Further, in Lapides, the Supreme Court's holding assumed that the acts of the regents of the University of System of Georgia were acts of the State. 535 U.S. at 616 (“The question before us is whether the State's act of removing a lawsuit from state court to federal court waives [sovereign] immunity.”) (emphasis added). The South Carolina Court recognized that “[t]he Supreme Court has established that sovereign immunity belongs solely to the state, and from there, it flows to state entities and state officials.” In re: South Carolina Dep't of Parks, Recreation, and Tourism, (Dkt. #22 at 7).
The Special Master concurs with the South Carolina Court. Under Lapides, Katrina, and Allstate, a state waives sovereign immunity by invoking federal court jurisdiction through removal or by filing a case in state court that is properly removable to federal court. Here, the State of Texas even more directly invoked federal jurisdiction by filing suit against Google alleging federal (and state) law claims. See Gunter v. Atlantic Coast Line R. Co., 200 U.S. 273, 284 (1906) C“[W]here a state voluntarily become[s] a party to a cause, and submits its rights for judicial determination, it will be bound thereby, and cannot escape the result of its own voluntary act by invoking the prohibitions of the 11th Amendment.”); College Savings Bank v. Florida Prepaid Postsecondary Educ. Expense Bd., 527 U.S. 666, 675-76 (1999) (“Generally, we will find a waiver if the State voluntarily invokes our jurisdiction ... or else if the State makes a ‘clear declaration’ that it intends to submit itself to our jurisdiction.”); Meyers ex rel. Benzing v. Texas, 410 F.3d 236, 241 (5th Cir. 2005) (“Generally, the Court will find a waiver ... if ... the state voluntarily invokes federal court jurisdiction.”). Moreover, as state agencies' sovereign immunity is itself derivative of a state's sovereign immunity, the fact that such agencies may be organized separately from the attorney general's office or other state agencies is of no import as material here. See, e.g., Green v. Graham, 906 F.3d 955, 961-62 (11th Cir. 2018) (“The Supreme Court has consistently recognized that sovereign immunity belongs to the state, and only derivatively to state entities and state officials.”).

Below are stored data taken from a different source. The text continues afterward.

Predictions of a model fitted to DFT for known or invented materials (not first-principles results).

cubic MgCoRhSi [No. 216] | ML-r2SCAN meta-GGA | absorption cross section per unit volume of a small sphere in water from 700 to 1350 nm: 5.5 μm²/μm³
orthorhombic SiGe₆P₂Pd₆Pt₁₂ [No. 71] | ML-r2SCAN meta-GGA | absorption cross section per unit volume of a small sphere in water from 700 to 1350 nm: 4.4 μm²/μm³
orthorhombic MgAg₅Bi [No. 69] | ML-r2SCAN meta-GGA | absorption cross section per unit volume of a small sphere in water from 700 to 1350 nm: 3.2 μm²/μm³
rhombohedral Ti₅Au₂Si₃ [No. 166] | ML-r2SCAN meta-GGA | absorption cross section per unit volume of a small sphere in water from 700 to 1350 nm: 5.6 μm²/μm³
hexagonal Hf₄C₂PtP [No. 187] | ML-r2SCAN meta-GGA | absorption cross section per unit volume of a small sphere in water from 700 to 1350 nm: 6.4 μm²/μm³
La2Pd3PtSi4 [P-4m2] | ML-r2SCAN meta-GGA | absorption cross section per unit volume of a small sphere in water from 700 to 1350 nm: 7.2 μm²/μm³
tetragonal PdNi₄Ga₃ [No. 123] | ML-r2SCAN meta-GGA | absorption cross section per unit volume of a small sphere in water from 700 to 1350 nm: 4.9 μm²/μm³
monoclinic Mn₃BeB₁₆ [No. 10] | ML-r2SCAN meta-GGA | absorption cross section per unit volume of a small sphere in water from 700 to 1350 nm: 4.1 μm²/μm³
tetragonal PtPdCuMg [No. 119] | ML-r2SCAN meta-GGA | absorption cross section per unit volume of a small sphere in water from 700 to 1350 nm: 5.1 μm²/μm³
tetragonal Pt₆CuIn [No. 123] | ML-r2SCAN meta-GGA | absorption cross section per unit volume of a small sphere in water from 700 to 1350 nm: 3.7 μm²/μm³
La2IrMgGa6 [R-3m] | ML-r2SCAN meta-GGA | absorption cross section per unit volume of a small sphere in water from 700 to 1350 nm: 4.3 μm²/μm³
cubic Ti₁₃AsIrW₃ [No. 229] | ML-r2SCAN meta-GGA | absorption cross section per unit volume of a small sphere in water from 700 to 1350 nm: 4.4 μm²/μm³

Output of a DFT surrogate.

ML-r2SCAN+rVV10 gives triclinic Ba4Mg2Ag6SnAu (space group P1) an interband imaginary permittivity ε″ at 0.5 eV of 62.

Machine-learning estimates for materials that may not exist (not first-principles results)

ML-HSE06 run on BaBi2O4 (space group Pnma), Ba on Bi's site (remark: further charges may be stable) finished: transition level above valence band (0/-1) = 0.7 eV
ML-r2SCAN with HSE06 band edges run on Lu₅InS₉ (space group P1̄), Zn at the Lu position (Zn_{Lu}) (remark: further charges may be stable) finished: transition level above valence band (0/-1) = 0.5 eV
ML-r2SCAN with HSE06 band edges run on orthorhombic calcium stannate, Li at the Ca position (Li_{Ca}) (remark: further charges may be stable) finished: transition level above valence band (0/-1) = 1.1 eV
ML-HSE06 run on SrO₃ (space group Aea2), H in an interstitial position (Hᵢ) (remark: further charges may be stable) finished: transition level above valence band (0/-1) = 1.1 eV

## Ca3Ir2Al2 [Pbcm]
ML-r2SCAN results
longitudinal sound velocity: 4.38 km/s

*3 The State Agencies' reply relies heavily on Russell v. Jones and Nazari v. State to argue that immunity has not been waived. The Special Master reviewed Russell and Nazari carefully, and finds they are not applicable here. In Russell, the plaintiffs were “individuals who have been held in Harris County jails after being unable to post cash bond,” while the defendants were Harris County and its Sheriff, and the subpoenaed parties were county district court judges. See 49 F.4th at 510. Here, the State of Texas is the plaintiff that has availed itself of the federal court's jurisdiction, not individuals bringing claims against political subdivisions of the state. In Nazari, the question before the Supreme Court of Texas was whether the state's sovereign immunity extended to counterclaims brought by the party it sued, thus barring such counterclaims, when the state sought only monetary penalties and not damages. See 561 S.W.3d at 502, 507-09. Nazari does not apply here. First, the issue presented here is whether discovery against the State Agencies should proceed, not whether Google may assert counterclaims against the State of Texas. Second, in this action the State of Texas seeks relief in its sovereign and parens patriae capacities. (See Dkt. #366 at 5). As stated above, the Supreme Court of the United States and Fifth Circuit hold that a state waives sovereign immunity when, as the State of Texas did here, it files suit and invokes this Court's jurisdiction.
Although not dispositive of the issue, the Special Master also notes that the State of Texas directed Google to issue subpoenas to the State Agencies to begin with and Google did so. The State Agencies produced documents in response to Google's document subpoenas, although reserving their rights as to immunity. Now, the State Agencies take the position that discovery in the form of deposition testimony is barred by sovereign immunity—in the face of contrary case law from the United States Supreme Court, Fifth Circuit, and even an adverse ruling as to this very litigation by the South Carolina Court. These shifting and unfounded positions taken by the State of Texas and the State Agencies appear inconsistent and impede the parties (here, Google) from timely completing fact discovery.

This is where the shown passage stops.